* DOCUMENT TEXT:

[Numpy-discussion] Why are empty arrays False?

Fri Aug 18 20:12:43 EDT 2017

On Fri, Aug 18, 2017 at 2:45 PM, Michael Lamparski
<diagonaldevice at gmail.com> wrote:
> Greetings, all.  I am troubled.
>
> The TL;DR is that `bool(array([])) is False` is misleading, dangerous, and
> unnecessary. Let's begin with some examples:
>
>>>> bool(np.array(1))
> True
>>>> bool(np.array(0))
> False
>>>> bool(np.array([0, 1]))
> ValueError: The truth value of an array with more than one element is
> ambiguous. Use a.any() or a.all()
>>>> bool(np.array([1]))
> True
>>>> bool(np.array([0]))
> False
>>>> bool(np.array([]))
> False
>
> One of these things is not like the other.
>
> The first three results embody a design that is consistent with some of the
> most fundamental design choices in numpy, such as the choice to have
> comparison operators like `==` work elementwise.  And it is the only such
> design I can think of that is consistent in all edge cases. (see footnote 1)
>
> The next two examples (involving arrays of shape (1,)) are a straightforward
> extension of the design to arrays that are isomorphic to scalars.  I can't
> say I recall ever finding a use for this feature... but it seems fairly
> harmless.
>
> So how about that last example, with array([])?  Well... it's /kind of/ like
> how other python containers work, right? Falseness is emptiness (see
> footnote 2)...  Except that this is actually *a complete lie*, due to /all
> of the other examples above/!

Yeah, numpy tries to follow Python conventions, except sometimes you
run into these cases where it's trying to simultaneously follow two
incompatible extensions and things get... problematic.

> Here's what I would like to see:
>
>>>> bool(np.array([]))
> ValueError: The truth value of a non-scalar array is ambiguous. Use a.any()
> or a.all()
>
> Why do I care?  Well, I myself wasted an hour barking up the wrong tree
> while debugging some code when it turned out that I was mistakenly using
> truthiness to identify empty arrays. It just so happened that the arrays
> always contained 1 or 0 elements, so it /appeared/ to work except in the
> rare case of array([0]) where things suddenly exploded.

Yeah, we should probably deprecate and remove this (though it will
take some time).

> 2: np.array([[[[]]]]) is also False, which makes this an interesting sort of
> n-dimensional emptiness test; but if that's really what you're looking for,
> you can achieve this much more safely with `np.all(x.shape)` or
> `bool(x.flat)`

x.size is also useful for emptiness checking.

-n

-- 
Nathaniel J. Smith -- https://vorpus.org

* WHAT IS BEING ASKED:
According to the numpy mailing-list thread on why empty arrays are False, how much time did the author of the quoted message waste while debugging code that mistakenly used truthiness to identify empty arrays?

* DATA TO EXAMINE:
Relaxed structures from a DFT study of Ga on Se's site in free-standing monolayer GaSe

They can include metastable forms and reference structures, such as a clean host or a free molecule. Learned potentials proposed many of the starting structures, and made any amorphous part.

A slab (Ga73Se71, charge +1), relaxed in r2SCAN+rVV10:
144
Lattice="22.5035 0 0 -11.2517 19.4886 0 0 0 21" pbc="T T F"
Se -9.308 18.324 8.003
Se 9.305 18.325 8.006
Se -5.611 11.889 8.149
Se 5.607 11.89 8.149
Se 9.367 11.879 8.132
Se 13.133 11.878 8.132
Se -7.472 15.111 8.12
Se 7.468 15.112 8.12
Se 11.25 15.121 8.12
Se 3.747 2.161 8.205
Se 7.492 2.171 8.19
Se 11.252 2.17 8.197
Se 15.013 2.171 8.194
Se 18.758 2.16 8.212
Se -1.856 5.418 8.231
Se 1.855 5.42 8.222
Se 5.614 5.407 8.2
Se 9.371 5.404 8.184
Se 13.13 5.403 8.185
Se 16.887 5.406 8.202
Se 7.492 8.644 8.166
Se 11.25 8.638 8.161
Se 15.009 8.643 8.168
Se -3.74 8.656 8.173
Se -0.002 8.673 8.195
Se 3.737 8.659 8.173
Se -1.873 11.916 8.172
Se 1.87 11.916 8.171
Se -3.743 15.16 8.158
Se -0.001 15.169 8.168
Se 3.74 15.16 8.159
Se -5.621 18.406 8.167
Se -1.877 18.416 8.176
Se 1.874 18.416 8.177
Se 5.618 18.406 8.169
Se 0.008 2.054 8.279
Ga 11.251 19.174 9.203
Ga 7.501 0 9.34
Ga 11.25 -0.001 9.347
Ga 14.999 -0.002 9.343
Ga -1.861 3.226 9.306
Ga 1.875 3.235 9.313
Ga 7.505 6.494 9.344
Ga 11.25 6.487 9.34
Ga 14.995 6.494 9.346
Ga 5.626 9.74 9.324
Ga 9.376 9.729 9.315
Ga 13.124 9.728 9.316
Ga 16.876 9.739 9.325
Ga -1.884 9.765 9.344
Ga 1.881 9.766 9.343
Ga -3.756 12.997 9.322
Ga -0.001 13.008 9.332
Ga 3.752 12.997 9.322
Ga 7.493 12.96 9.298
Ga 11.25 12.954 9.284
Ga 15.006 12.959 9.298
Ga -5.63 16.224 9.308
Ga -1.877 16.247 9.331
Ga 1.873 16.247 9.332
Ga 5.626 16.223 9.31
Ga 9.35 16.194 9.252
Ga 13.15 16.195 9.251
Ga -7.533 19.438 9.293
Ga 7.53 19.436 9.298
Ga 5.631 3.247 9.361
Ga 9.373 3.248 9.354
Ga 13.129 3.247 9.356
Ga 16.872 3.248 9.365
Ga -3.764 6.516 9.354
Ga 0.002 6.538 9.378
Ga 3.761 6.517 9.351
Ga 11.243 19.151 11.614
Ga 9.379 9.735 11.748
Ga 13.12 9.735 11.749
Ga 7.5 12.968 11.729
Ga 11.25 12.955 11.714
Ga 14.999 12.969 11.729
Ga -5.644 16.239 11.74
Ga 5.639 16.237 11.742
Ga 9.35 16.179 11.692
Ga 13.146 16.183 11.69
Ga -7.562 19.465 11.728
Ga 7.556 19.465 11.733
Ga 7.488 0.005 11.77
Ga 11.249 0.001 11.778
Ga 15.01 0.003 11.773
Ga 5.614 3.262 11.795
Ga 9.365 3.251 11.788
Ga 13.133 3.251 11.789
Ga 16.882 3.264 11.799
Ga -1.987 3.52 11.769
Ga 1.972 3.526 11.773
Ga 7.512 6.502 11.776
Ga 11.249 6.491 11.773
Ga 14.987 6.502 11.779
Ga 0 6.608 11.805
Ga 3.799 6.587 11.783
Ga 18.698 6.586 11.785
Ga -1.892 9.797 11.776
Ga 1.888 9.797 11.775
Ga 5.641 9.767 11.756
Ga 16.859 9.767 11.757
Ga -3.765 13.016 11.754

* SOLVED PROBLEM:
An hour.